Refugees opting for waterproof smart phones on risky Aegean route

Refugees opting for waterproof smart phones on risky Aegean route

Ali Kayalar - ISTANBUL
Refugees opting for waterproof smart phones on risky Aegean route

Photo: Georgios Makkas

A recent close-up by London and Athens-based photographer Georgios Makkas shows that expensive smart phones, particularly ones with waterproof gadgets, mean a lot more than keeping in contact for Aegean refugees who have been risking their lives for a better future away from the risks of war and deadly poverty.

Wire photos since the beginning of the migration, orchestrated by human smugglers, display that those who take the risky route on primitive boats care most about their mobiles, which can even save lives. One particular photo taken by Makkas at the Karatepe refugee camp on the Greek island of Lesbos shows a mobile connected to a street light to charge the battery in a dangerous fashion.

“The majority of the Syrian refugees are using smart phones to connect with relatives in Europe, Syria and Turkey, to find their geographical coordination to send it to the coast guards to be rescued, to store precious data and photographs of their relatives and also to document their journey,” Makkas said in response to an emailed question. 

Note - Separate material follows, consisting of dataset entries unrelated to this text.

* Be2(BO3)Cl (space group R-3c), at 300 K: ML-r²SCAN isotopically pure lattice thermal conductivity 9.4 W/(m K)
* magnesium selenide (space group F4̄3m), (110)-oriented surface: ML-r²SCAN surface energy 0.54 J/m2
* B6 Ni20 Zr3 (space group Fm3̄m): ML-r²SCAN shear modulus 93 GPa
* Mg1 Te7 Tl4 (space group P1): ML-HSEsol electronic permittivity 12.6
* amorphous Hf68Al18Ge14 oxide: ML-r2SCAN+rVV10 (remark: a learned potential made the glass) Young's modulus 140 GPa
* BaₓSr₁₋ₓHfO₃ (x = 0.5)/LaAlₓY₁₋ₓO₃ (x = 0.75) heterostructure, (001) orientation, at the in-plane lattice constant of PrScO₃: an ML model of a dielectric-dependent hybrid+SOC (remark: this method failed a lab check) electron barrier from the first layer into the second 0.65 eV
* As16 S16 Sc1 Ta24 (space group Pm): ML-HSE predicted band gap 0.00 eV
* WOCl4 (space group I4): ML-r2SCAN+U (remark: without LO-TO splitting) highest zone-center phonon frequency 802 cm-1
* LaGaO₃/NaTaO₃ heterostructure, (001) orientation, at the in-plane lattice constant of LaScO₃: an ML model of a dielectric-dependent hybrid+SOC (remark: this method failed a lab check) hole barrier from the first layer into the second 0.03 eV
* S4 Si3 (space group C2/m): ML-r2SCAN+rVV10 predicted band gap 0.60 eV
* Li2PtF6 (space group R-3), (10-11) surface, from the bulk band edges: ML-r2SCAN+rVV10 ionization energy 8.42 eV
* Be4Ga4SbAs3Te4 (space group P2221): ML-r2SCAN+rVV10 (remark: without LO-TO splitting) highest zone-center phonon frequency 524 cm-1
* Ir₃Zr/Al₂O₃ interface: ML-r²SCAN (remark: a learned potential made the glass) unrelaxed work of separation 2.33 J/m²
* Ca1 Cr1 In1 S4 (space group Imma), V_{S}⁰, S-rich conditions: ML-r²SCAN formation energy 2.86 eV
* Au1 Ga4 In4 Li12 S3 Sb12 (space group C2/m): ML-r²SCAN formation energy -0.60 eV/atom
* Mo2 N4 Se5 Th2 (space group Pm): ML-evGW0 predicted band gap 1.27 eV
* Al32SnGe15S16 (space group P-4), Al and S on each other's sites, charge: 0: ML-r2SCAN+rVV10 energy to exchange two nearby atoms 2.73 eV
* Al3 F1 O4 (space group Cc): ML-HSE predicted band gap 7.18 eV
* Ir1 Mn3 Pd2 Pt4 V1 (space group C2/m), (100)-oriented surface: ML-r²SCAN work function 4.56 eV
* Au5Sn on H-terminated diamond(111): ML-r2SCAN with HSE06 band edges (remark: this method failed a lab check) electron barrier 4.81 eV
* Ti4SnGeC2 (space group P21/m): ML-HSE predicted band gap 0.00 eV
* Mg1 O2 Ru1 (space group P2₁/m): ML-r2SCAN+U bulk modulus 190 GPa
* GdAl3 (space group R-3m), (0001) surface: ML-r²SCAN work function 3.82 eV
* silicon tantalum aluminum oxide glass (Ta/(Si+Ta+Al) = 0.29, Al/(Si+Ta+Al) = 0.13): ML-r²SCAN (remark: a learned potential made the glass) formation energy -2.94 eV/atom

# Properties predicted by machine learning (not calculations)

At the ML-r2SCAN+rVV10 level, cubic Si (111) with an orthorhombic Nb₂C (201) overlayer shows an interface dipole of -0.7 eV.
According to ML-r2SCAN+rVV10, cubic BAs (110) with a cubic KTaO₃ (110) overlayer has an interface dipole of -1.5 eV.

Crystal	Functional	Remark	Result
SrTi0.5Hf0.5O3/AgSb0.25Nb0.75O3 heterojunction on a (001) SrHf0.25Ge0.75O3 substrate	an ML model of a dielectric-dependent hybrid+SOC	this method failed a lab check	conduction-band offset (AgNb0.75Sb0.25O3 minus SrHf0.5Ti0.5O3) -1.5 eV
amorphous La61Y29Si10 oxide	ML-r2SCAN	a learned potential made the glass	energy of formation -3.5 eV per atom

Values estimated by a neural network for known or invented materials.

crystal & theory & remark & n-type Schottky barrier [eV] \\
\hline
ScNi$_2$ contact on Ge(111) & ML-r2SCAN with HSE06 band edges & this method failed a lab check & 0.39 \\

Refugees opting for waterproof smart phones on risky Aegean routeOne mobile screenshot that shows a call for help, meant to be indirectly sent to the Greek Coast Guard and pointing to the exact location of a boat filled with people, proves how vital a phone working under wet conditions is.  

The proximity of the Greek islands to Turkey allows many refugees to continue using Turkish providers. What is more, smugglers, who promote their deadly tours on social media, are using Turkish networks to promise refugees trips on luxurious vessels only to ultimately produce dinghies.

Mobiles are crucial for migrants for other reasons, such as contacting relatives to let them know they have arrived safely.

For those living in camps in Lebanon, remaining online – usually by making use of an internet black market due to a lack of Wi-Fi – gives them a chance to join training programs on doing small businesses such as translation from or to Arabic. 

A March study by Pennsylvania State University found that 86 percent of youth at the Za’Atari Syrian Refugee Camp own mobile handsets, with 83 percent of them also possessing SIM cards.